Mar 24, 2011

So, it came about


I wanted to make a super-fun Pink Floyd playlist that I could enjoy on my walks to and from work.  I already owned the necessary albums:  Piper (I prefer the original mono mix); Meddle (I think Saucerful, Atom Hart, and Ummagmma are all awful); Dark Side; Wish You Were Here; and Animals.  

Uh, you say, Where is The Wall? I have had a difficult relationship with The Wall over the years.  When I was younger and Another Brick in the Wall (Part Two) was a massive hit I loved it, natch.  I was in the 6th grade; the boys chorus, the anti-school sentiment was perfect for kids my age.  Plus, it was a disco song! Which was something I could throw back in the faces of those kids who hated my beloved Beatles.  Those disco kids, in love with the BeeGees, Michael Jackson, John Travolta, Grease, etc, ... always fought with me and my friend, Rick Minor, on Fridays in our music class.  Fridays we could bring records and play them.  Finally, here was a song that all of us could enjoy.  (And just how brilliant of the Floyd was it to make their first US hit single a disco song?) 

Anyhoo, I promptly forgot about the Floyd right after that and went right back to my steady diet of Beatles, solo Beatles, Supertramp, and other bands that sounded just like the Beatles.  

Then in junior high I got turned on to prog rock.  This kid, we called him Goat Roper, I do not remember his real name, loaned me his super-pricey Walkman with In The Court of the Crimson King in it for a long drive to San Antonio for a drama/Texas history contest Goat Roper and I were competing in.  (We lost.  Some of our friends were also competing with a "scene/piece/?" about what a great dude Ross Perot was.  1981! They lost, too, but did better than Goat Roper and I.  One of the kids in the Ross Perot lovefest is now a movie critic for the Dallas Observer, part of the Village Voice family of weeklies.)  I was hooked.  The next year became a prog rock wonderland for me.  I liked Yes and King Crimson the most but finally got Dark Side of the Moon for my birthday in 1982.  Pink Floyd ruled my life for the next year.  I got Wish You Were Here next and finally right before I started high school, The Wall.  

I loved The Wall.  I am sure I drove my parents crazy with it.  I loved the "sexy bits" of tracks like Young Lust and Run Like Hell ("picking her locks"), Comfortably Numb and Hey You were no brainers for a smart, sensitive fourteen year old like myself.  I loved learning what defecate meant from The Trial.  Both versions of In the Flesh were great, especially the "suurogate band" Part Two.  I lost myself in it.  In fact, I was so  besotted that when I heard about the "secret message" at the start of the second side (between Goodbye Blue Sky and Empty Spaces) I dutifully played the record backwards on my turntable, using my finger, to receive the Word From On High.  The secret message  truly does exist but it is really just a joke from the band. (I think to see who would be silly enough to do something like that at home.  Who would, anyway? Someone like me, obviously!)

In the spring of 1983 I kind of sort of went out with a girl from my high school who changed all that.  She turned me on to The Pyschedelic Furs, David Bowie, XTC, The Cure, and a little U2.  Pink Floyd, Yes, King Crimson were now thrown upon the dustbin.  Now, I was obsessed with David Bowie.  By the time I saw the movie of The Wall with my friend, Willy Bogie, at the Lakewood Theater, I thought the Floyd were overblown and ridiculous.  I hated The Wall.
•••••
In one to three sentences, explain why the writer of the Pink Floyd post loved "Another Brick in the Wall (Part Two)" in the 6th grade.

## [Recorded information]
•••••
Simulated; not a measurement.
{"formula": "SrCaAg3", "space_group": "Cmcm", "property": "optical response and colour of a metal", "method": {"name": "r²SCAN", "program": "dft", "known_error": "In our tests on 21 metals, its reflectance near 633 nm missed the measured one by 4 percentage points in the median, but by 19 to 28 in copper, TiN and AuAl₂, and in an earlier test by 38 in VN."}, "notes": ["The spectrum is that of independent particles, without local fields or spin–orbit coupling. The free electrons' damping isn't calculated, but taken as 0.1 eV. The transitions between bands are smeared by 0.1 eV, and their lifetimes, which would smooth peaks and dips, are left out.", "A reflectance is a flat surface's at normal incidence, and the colour is that of its mirror reflection in daylight. They and ε are means over polarisations. The film is free-standing and has that mean ε, and the sunlight is AM1.5G. The sphere is far smaller than the wavelength, and a value for a range is a mean over photon energy.", "r²SCAN puts the filled d bands of Ag too high, so any transitions from them begin too low, in a true metal by some tenths of an eV.", "The lowest plasmon is taken as the first energy at which ε₁ rises through zero with an ε₂ under 2, or under 5 if that zero is sharp. The strongest peak of energy loss can lie far higher."], "structure": {"cell": {"a": 4.083, "b": 28.073, "c": 4.672}, "sites": [["Sr", "4c", 0, 0.0743, 0.25], ["Ca", "4c", 0, 0.7933, 0.25], ["Ag", "4c", 0, 0.3769, 0.25], ["Ag", "4c", 0, 0.4747, 0.25], ["Ag", "4c", 0, 0.6781, 0.25]], "relaxed_in": "r²SCAN", "starting_structure": "a calculated one from the Alexandria database"}, "values": {"unscreened_plasma_energy_of_free_electrons_eV": 4.51, "least_unscreened_plasma_energy_over_polarisations_eV": 3.9, "polarisation_of_plasmon_and_onset": "along c", "lowest_plasmon_eV": 4.23, "interband_onset_eV": null, "width_of_clear_window_above_plasmon_eV": 0.0, "reflectance_percent": {"450 nm": 65, "550 nm": 66, "633 nm": 68, "650 nm": 67}, "permittivity_at_633_nm": {"ε1": -10, "ε2": 10}, "interband_ε2": {"0.5 eV": 49, "0.75 eV": 24, "1 eV": 22, "1.25 eV": 23, "1.5 eV": 17, "2 eV": 9.6, "3 eV": 3.4, "5 eV": 3.5}, "plasmonic_quality_−ε1/ε2_at_633_nm": 0.97, "colour_CIELAB": {"L*": 85, "a*": 1, "b*": 1, "C*": 2}, "sunlight_absorbed_by_an_opaque_piece_percent": 31, "daylight_through_a_10_nm_film_percent": 42, "width_of_hyperbolic_range_eV": 0.0, "absorption_of_a_small_sphere_in_water_um2_per_um3": {"400 to 700 nm": 37, "700 to 1350 nm": 6.6}, "mean_interband_ε2_from_800_to_2500_nm": 25}, "ground_state": {"method": "r²SCAN", "program": "dft", "energy_above_hull_meV_per_atom": 13, "magnetic_order": "none"}, "notes_on_the_results": {"notes": ["The free electrons' plasma energy is 4.51 eV (3.9 along a, 4.4 along b and 5.2 along c). The plasmon is given for light polarised along c, where the crystal conducts best. With the transitions between bands, the lowest plasmon lies at 4.23 eV, where that polarisation's ε₁ rises through zero and ε₂, with the free electrons' part, is 2.0. By axis, the lowest plasmons are: none under 8 eV (a zero at 4.19 eV is too damped) along a, 4.16 eV along b and 4.23 eV along c.", "Up to 8 eV, the mean ε₂ of the transitions between bands has a local peak of 3.5 at 5.1 eV. For light polarised along c, the ε₂ of the transitions between bands is already over 1 at 0.3 eV, the lowest energy that is looked at, so no onset is given. It is over 1 at the plasmon, so no clear window, in which it would stay under 1, opens there.", "At 633 nm, by axis, ε is −2.6 + 13i along a, −15 + 7.7i along b and −12 + 11i along c. Depending on the polarisation, it reflects 51% along a, 81% along b and 72% along c, a contrast of 30 points.", "Between 0.5 and 5 eV, a small sphere of it in water absorbs with its most prominent peak at 3.41 eV, where its cross-section for each volume is 139 μm² per μm³ and ε is −3.0 + 2.1i for the polarisation that absorbs most. The sphere's plasmon needs ε₁ near −3.5 and a small ε₂.", "From 5.13 eV to 6.43 eV, ε₁ is negative for one polarisation and positive for another, and that is the widest of several such stretches. But to count as hyperbolic it has to be larger in size than ε₂ in both, and no such range is 0.05 eV wide. Within that stretch it comes nearest at 5.83 eV, where ε is 0.59 + 3.3i along a, −0.59 + 3.3i along b and −0.11 + 2.8i along c."]}, "run_times": {"this_property": ["r²SCAN single point with independent-particle optics (10 atoms, 405 k-points, 173 bands, k·p interpolation between the k-points): 64 s on 16 vCPUs (AMD EPYC)."]}}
•••••
## [Answer below]
Its boys chorus and anti-school sentiment were perfect for kids that age. It was also a disco song, so the writer could throw it back at the disco kids who hated the Beatles. It was finally a song everyone in the Friday music class could enjoy.